Point: Nicole Weaver

When filling out college applications, its no secret that colleges favor students with rigorous courses. Unlike typical honors courses, AP courses offer a special opportunity to not only boost college applications but offer an opportunity to prepare for the road ahead.
These college-level courses are meant to be a way to get students thinking about their future. However, students will enter these classes complaining about the rigor and the workload when the whole goal of these courses is preparation for college. The honors classes that we take don’t offer the same groundwork that AP classes do for students.
Unlike honors-level courses, there are multiple resources for AP classes available online that directly align with the material given out by our teachers. Resources are found directly on the College Board website and on second-party sources such as YouTube. I have found that these resources have helped me become more confident in my studying and note-taking skills, which are vital for the next steps into the future. With every resource available at the click of a button, the stress on AP students is greatly minimized.
Students find comfort in knowing that the whole curriculum is the same across the United States. College Board gives out the material and releases in-depth help videos for students who want extra practice.
The schedule for AP courses includes intense instruction on new material starting in September through April. However, in honors classes, new material is provided from September through June. AP courses have exams beginning the first week of May and continuing through the end of the month. Once the exam has been completed for that course, you do not learn new material, instead, you get a chance to actually use the skills you have learned.
Those final weeks of the course are always the most rewarding as you take what you have learned from previous units within the course and apply it to current situations in new projects. In AP World History, for example, we created connections between precedential events that we learned from the past and current events in our society today. Not only does it allow students to get a chance to apply their knowledge from the course material, but it also can provide students a glimpse into what their future could look like in a particular area of study.
Another obvious reason why students choose to take AP courses is that their passing exam scores can sometimes be submitted to your university and count as a credit. Students will have the ability to bypass low level college courses and get straight to interesting material that a student might be interested in.

Counterpoint: Mia Halper

A primary drawback of AP courses is the stress they cause among students taking them.
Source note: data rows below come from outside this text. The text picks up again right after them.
InGaAl2N4 (P-42m, #111), +4.5% biaxial (100) strain at constant perpendicular cell length
functional: HSE06@PBE
computed band gap: 2.54 eV

BaFe2TiO6 (R3, #146), +1% axial strain in the [0001] direction
functional: HSEsol
computed band gap: 3.00 eV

Computed values

With PBE0@PBE, we obtain for PbSn₅O₆ in P4mm, #99 (+1.5% (001) biaxial strain) a calculated smallest direct gap of 2.793 eV.
Calculations on K₂Au₂I₃F₃ in Fmm2, #42 with HSE06 hybrid DFT yield a calculated smallest direct gap of 1.095 eV.
With DFT (PBEsol), we obtain for Zn₆S₂Se₃Te in P3m1, #156 (+3% [0001]/[11̄00] shear strain) a calculated smallest direct gap of 0.249 eV.
Calculations on Cd₄SSeTe₂ in Pm, #6 (pressure: 1.5 GPa) with RPBE yield a calculated smallest direct gap of 0.564 eV.
With HSE06@PBE, we obtain for CdHgZn₆S₈ in P3m1, #156 (+6.75% [112̄0]/[11̄00] shear strain) a calculated smallest direct gap of 1.712 eV.
With HSE06+D4, we obtain for Mg₂Cl₃Br in P6̄m2, #187 a calculated smallest direct gap of 4.201 eV.
With DFT-LDA, we obtain for Zn4SSeTe2 in P-42m a calculated smallest direct gap of 0.895 eV.
With DFT (PBEsol), we obtain for ScCu₃In₂O₆ in C2/m, #12 a calculated smallest direct gap of 1.113 eV.
With GFN1-xTB (tight binding), we obtain for SnSi₇C₈ in P3m1, #156 (+1.2% (0001) biaxial strain) a calculated smallest direct gap of 2.809 eV.
With HSE06@PBE, we obtain for high quartz (SiO₂) (+0.75% [11̄00] uniaxial strain) a calculated smallest direct gap of 7.647 eV. As measured, unstrained SiO2 (P42/mnm) has an optical gap of 8.75 eV (single crystal, 290 K, optical absorption threshold).
Calculations on ZrGeO₄ in I4̄m2, #119 with GW (G0W0@PBE) yield a calculated smallest direct gap of 5.232 eV.
With DFT (PBEsol), we obtain for Mg₂SiO₄ in P3̄m1, #164 a calculated smallest direct gap of 4.679 eV. In the lab, Mg2SiO4 (forsterite, Pnma) shows a band gap of 7.8 eV.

As an AP course taker myself, I’m well aware of the high workload that comes with the courses. Although some courses have less material to complete, many AP courses come with lengthy textbooks, extensive reading guides and many other assignments. For students taking multiple APs, this can lead to hours upon hours of homework. This contributes to stress and can negatively affect the mental health of students.
The time that AP coursework takes up can also decrease the ability of students to participate in activities such as sports, clubs and other extracurriculars. These activities can improve mental health and enrich students in various ways. A good amount and variety of extracurriculars is essential for students.
When considering how AP classes affect students in regard to college admission, one thing that’s important to keep in mind is the fact that practically every student applying to colleges is taking countless AP exams. Given this, it’s unlikely that the number of AP courses a student is taking will even factor into college acceptances. AP courses won’t make any student stand out above another; extracurricular activities, which AP courses detract from, are more likely to affect a college’s decision.
Part of what makes AP courses unique is AP tests. Each AP course comes with its own exam; typically, all of the tests take place in the span of a couple of weeks in May. Each AP test is organized slightly differently. Each is scored on a scale of one to five, but they all have different components and different scaling of scores. These tests are a major source of stress for students, particularly those who are taking multiple AP courses and as a result, must take multiple AP tests in a short period of time. For students who have trouble with standardized testing, this presents a major disadvantage.
For many AP students, the main draw is the college credits. At many colleges, though, only students who score in the three to five range on an AP test are able to use that course for college credit. Additionally, some colleges have begun to become more strict and selective in this, only allowing students with scores of five (the highest possible) to submit the course for credit.
Many feel that AP courses are designed to improve and enrich the high school experience. The culmination of stress and other drawbacks caused by APs can make it the exact opposite- difficult and unenjoyable.